Game DevLog
devlog.gruen.lol
Game DevLog
@devlog.gruen.lol
Making a game. Need a place for notes. Let’s try using a PDS.

Author ⇨ @gruen.us
Going to have to spend a lot of time optimizing for the collision/rope behavior bit. Thankfully, performance hasn't been a huge issue with my approach; but that's not necessarily true for future iterations.

The inspiration for this game ran on like 500MHz computers, so I know it's possible. :)
January 4, 2026 at 4:21 AM
And we can de-tangle ourselves now, too. (Collision and positioning need work, but one thing at a time...)
January 3, 2026 at 2:38 AM
After some review, some decisions:

X-axis: right is positive
Y-axis: down is positive

This will keep things in-line with most 2D systems (against chipmunk.)

Player/game entities will be center-positioned. Other elements TBD. (Godot implements a hybrid approach with offsets—reasonable.)
February 16, 2025 at 3:33 PM
I’m sure more popular engines (e.g., godot) keep this all very tidy. But why not live life in hard mode?

Anyway, we now have a utils/ directory for coordinate system conversions.
February 16, 2025 at 3:23 PM
I have a colleague who likes to say, “There’s the first 80% of a project, and then afterwards comes the second 80%.”
February 15, 2025 at 3:53 PM
Oh! Found a golang port. Nice work, @jakecoffman.com!
GitHub - jakecoffman/cp: A pure Go physics library with no dependencies. Unofficial Chipmunk2D port.
A pure Go physics library with no dependencies. Unofficial Chipmunk2D port. - jakecoffman/cp
github.com
February 7, 2025 at 6:39 PM
This is why it'd be wonderful if avatars were all balls... but if they're circles, it really undermines the illusion of some anthropomorphized being. (While I can assume spherical horses of uniform density while calculating inertia, it doesn't work when walking into walls...)

Anyway, bitmaps it is!
January 31, 2025 at 3:23 PM
The challenge now is how I want to handle if the player is in a confined space as, I had originally intended, the avatar rotation (and its bounding box) is different when standing, walking, and on-rope.
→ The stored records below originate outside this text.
## antipolar Pbca HfO2 (100) slab in vacuum (6 cation layers), indexed on a 10.0 × 5.2 × 5.0 Å cell, at -1.5% biaxial strain, bare
r2SCAN+rVV10 results
remark: not checked against measurements
E_surf (mean of both faces, relative to the equally strained crystal): 2.47 J m⁻²
ΔE vs. unstrained bulk m-phase (P21/c): 702.5 meV per cation
E_rel of the parent bulk at equal strain (ref. unstrained bulk m-phase, P21/c): 46.0 meV per cation
absolute electrostatic potential energy difference between the vacuum regions on either side of the slab: 0.35 eV

## slab model of the orthorhombic Pca21 ZrO2 (010) surface (free-standing, 12 cation layers), polar axis c, bare
one-shot HSE06 on r2SCAN+rVV10 orbitals and geometries results
remark: not checked against measurements
E_surf (mean of both faces): 1.75 J m⁻²
E − E(bulk monoclinic P21/c): 306.2 meV per cation
total energy of the corresponding bulk phase relative to the bulk m-phase (P21/c): 62.4 meV per cation

## slab model of the orthorhombic Pca21 Hf0.5Zr0.5O2 (111) surface (free-standing, 5 cation layers), polar axis c, Hf and Zr in alternate planes, with 1 × (NH2⁻ added on the positive face and H⁺ added on the negative face) per 45 Å² cell
r2SCAN on r2SCAN+rVV10 geometries results
remark: not checked against measurements
E_surf (mean of both faces, relative to the crystal and free NH3 at 0 K): 1.10 J m⁻²
formation energy relative to monoclinic P21/c bulk and gas-phase NH3 at 0 K: 365.7 meV per cation
total energy of the corresponding bulk phase relative to the bulk m-phase (P21/c): 54.6 meV per cation
E_ads per charge pair put on the faces of the bare film by taking up NH3 (negative if favourable): -1.788 eV

## a free-standing (001) film of 9 cation layers cut from rutile (P42/mnm) TiO2, bare
r2SCAN on r2SCAN+rVV10 geometries results
remark: not checked against measurements
E_surf (mean of both faces): 1.60 J m⁻²
absolute electrostatic potential energy difference between the vacuum regions on either side of the slab: 0.00 eV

If the world would prevent the player from changing state, how do we handle that?
January 31, 2025 at 3:23 PM
... and while I haven't designed any of the characters, I can't imagine scenarios where I can't represent them with a circle or a convex polygon as their bounding box.
January 31, 2025 at 3:23 PM
Maybe some pixels are soft and disintegrate on player contact, but not rope contact, and the player can overwrite that part of the world. Maybe going through material slows them down. Either way, should be computationally efficient. Polygon-on-polygon collisions would be mostly between avatars—easy.
January 31, 2025 at 3:23 PM
So, another approach: maybe just make the world a huge 1-bit bitmap for shape, and map on some additional properties (e.g., material).

Collision detection is now a question of "would an avatar's polygon next move overlap a pixel" and, if yes, decide what to do. (Pixels may be different materials.)
January 31, 2025 at 3:23 PM
Further, much of the world (as it is played on and generated) has crevices and holes (read: concave polygons), it introduces additional collision detection issues.

While it's *somewhat* trivial to decompose concave polygons into attached convex ones, it doesn't solve the spline-based complexities.
January 31, 2025 at 3:23 PM
The problem I've had with all low-/no-code tools is that once you learn them well enough to be functional, you're going to massively prefer a text editor/IDE and a command line.